Mikey Garcia will likely be more competitive against Jessie Vargas Saturday than he was in his last fight, a shutout loss to Errol Spence.

MIKEY GARCIA VS. JESSIE VARGAS

Date: Saturday, Feb. 29
Location: Ford Center at The Star, Frisco, Texas
Division: Welterweight
TV: DAZN
Also fighting: Kal Yafai vs. Roman Gonzalez, junior bantamweights (for Yafai’s title); Julio Cesar Martinez vs. Jay Harris, flyweights (for Martinez’s title); Joseph Parker vs. Shawndell Winters, heavyweights; Israil Madrimov vs. Charlie Navarro, junior middleweights.
Background: The decision of Garcia (39-1, 30 KOs) to challenge for Errol Spence Jr.’s 147-pound title last March was bold. It also turned out to be damaging, as he lost a sobering shutout decision. Gone was his perfect record. Gone was the tremendous momentum he had built. And long gone was any aura of invincibility he might’ve had. At the same time, one setback – even one as thorough as that one – doesn’t necessarily mean a fighter should be written off.

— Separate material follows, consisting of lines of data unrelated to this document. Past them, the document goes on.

Estimated by a model fitted to DFT

Calculations on Nb(100) grown on CuAlS2(110) with ML-predicted r2SCAN+rVV10 (remark: this method failed a lab check: work of separation) yield an ideal work of separation of 2.51 J/m2.
Calculations on the TiSi(001)–Ta(110) interface with ML-predicted r2SCAN+rVV10 (remark: this method has passed no lab check, and failed one on pairs that react) yield an ideal work of separation of 3.9 J/m2.
With ML-predicted r2SCAN+rVV10, we obtain for I4/mmm WSi2(110) on P6/mmm YB2(10-10) an ideal work of separation of 4.59 J/m2.
Calculations on the LaInO3(001)–La(001) interface with ML-predicted r2SCAN+rVV10 (remark: this method failed a lab check: a work of adhesion's change between two substrates) yield an ideal work of separation of 3.07 J/m2.
With ML-predicted r2SCAN+rVV10, we obtain for Sr(10-11) grown on Cu3Ge(001) an ideal work of separation of 1.96 J/m2.
Calculations on the ZnO(11−20)–CoAl(110) interface with ML-predicted r2SCAN+rVV10 (remark: this method failed a lab check: a work of adhesion's change between two substrates) yield an ideal work of separation of 1.64 J/m2.
Calculations on I4/mmm TiAl3(001) on P63/mmc Pr(0001) with ML-predicted r2SCAN+rVV10 yield an ideal work of separation of 2.57 J/m2.
Calculations on Fm-3m ZrB12(100) on Pna21 MgSiN2(010) with ML-predicted r2SCAN+rVV10 (remark: this method failed a lab check: work of separation) yield an ideal work of separation of 3.42 J/m2.
Calculations on hexagonal Co(10-10) grown on LaRu2(111) with ML-predicted r2SCAN+rVV10 yield an ideal work of separation of 2.99 J/m2.
Calculations on the zinc blende-type BN(110)–Au(001) interface with ML-predicted r2SCAN+rVV10 (remark: this method failed its lab check) yield an ideal work of separation of 0.8 J/m2.
With ML-predicted r2SCAN+rVV10, we obtain for AlInP2(100) [zincblende (110)] grown on CaHBr(001) an ideal work of separation of 0.25 J/m2.
With ML-predicted r2SCAN+rVV10, we obtain for CoGa(111) grown on CaF2(111) (remark: this method failed a lab check: work of separation) an ideal work of separation of 0.99 J/m2.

Let’s not forget that Garcia is a four-division titleholder who had been largely untouchable between 126 and 140 pounds, which was the reason he had climbed onto most pound-for-pound lists. Moving up to 147 to face a fighter of Spence’s caliber was simply an overreach. Vargas (29-2-2, 11 KOs) presents a more reasonable gauge as to whether Garcia can be effective against elite opposition as a welterweight and an opportunity to begin rebuilding whatever he lost against Spence. Vargas hasn’t had an important victory since he stopped Sadam Ali to win his title in March 2016 but he has draws with Adrien Broner and Thomas Dulorme more recently. He’s a solid, experienced fighter who won’t go down easily.
The fight: Garcia, whose technique is as tight as almost anyone’s, is a better boxer than Vargas. The brother of trainer Robert Garcia has demonstrated his ability over and over again against capable opposition. The problem against Spence was the Texan’s formidable combination of size, strength and unusual ability. Vargas can’t match Spence in any of those categories but he is naturally bigger than Garcia and skillful, which could pose challenges for the pound-for-pounder. Vargas probably will try to use his advantages by attacking Garcia from the outset so Garcia can’t get into a rhythm and win rounds. It won’t work. Garcia is strong enough to cope with any size-strength advantage Vargas might have, which will allow him to outbox and possibly hurt Vargas in the later rounds. Both fighters have had long layoffs. Garcia has been out of the ring for almost a year, Vargas for 10 months. So neither has an edge there. One question about Vargas: Will he be comfortable at 147 pounds? In his last fight, a knokckout of Humberto Soto, he fought at 150½ pounds as part of a plan to transition to 154 pounds. Thus, he’ll be coming down to 147. In the end, however, size and strength won’t matter as much as skill. And that’s Garcia’s wheelhouse.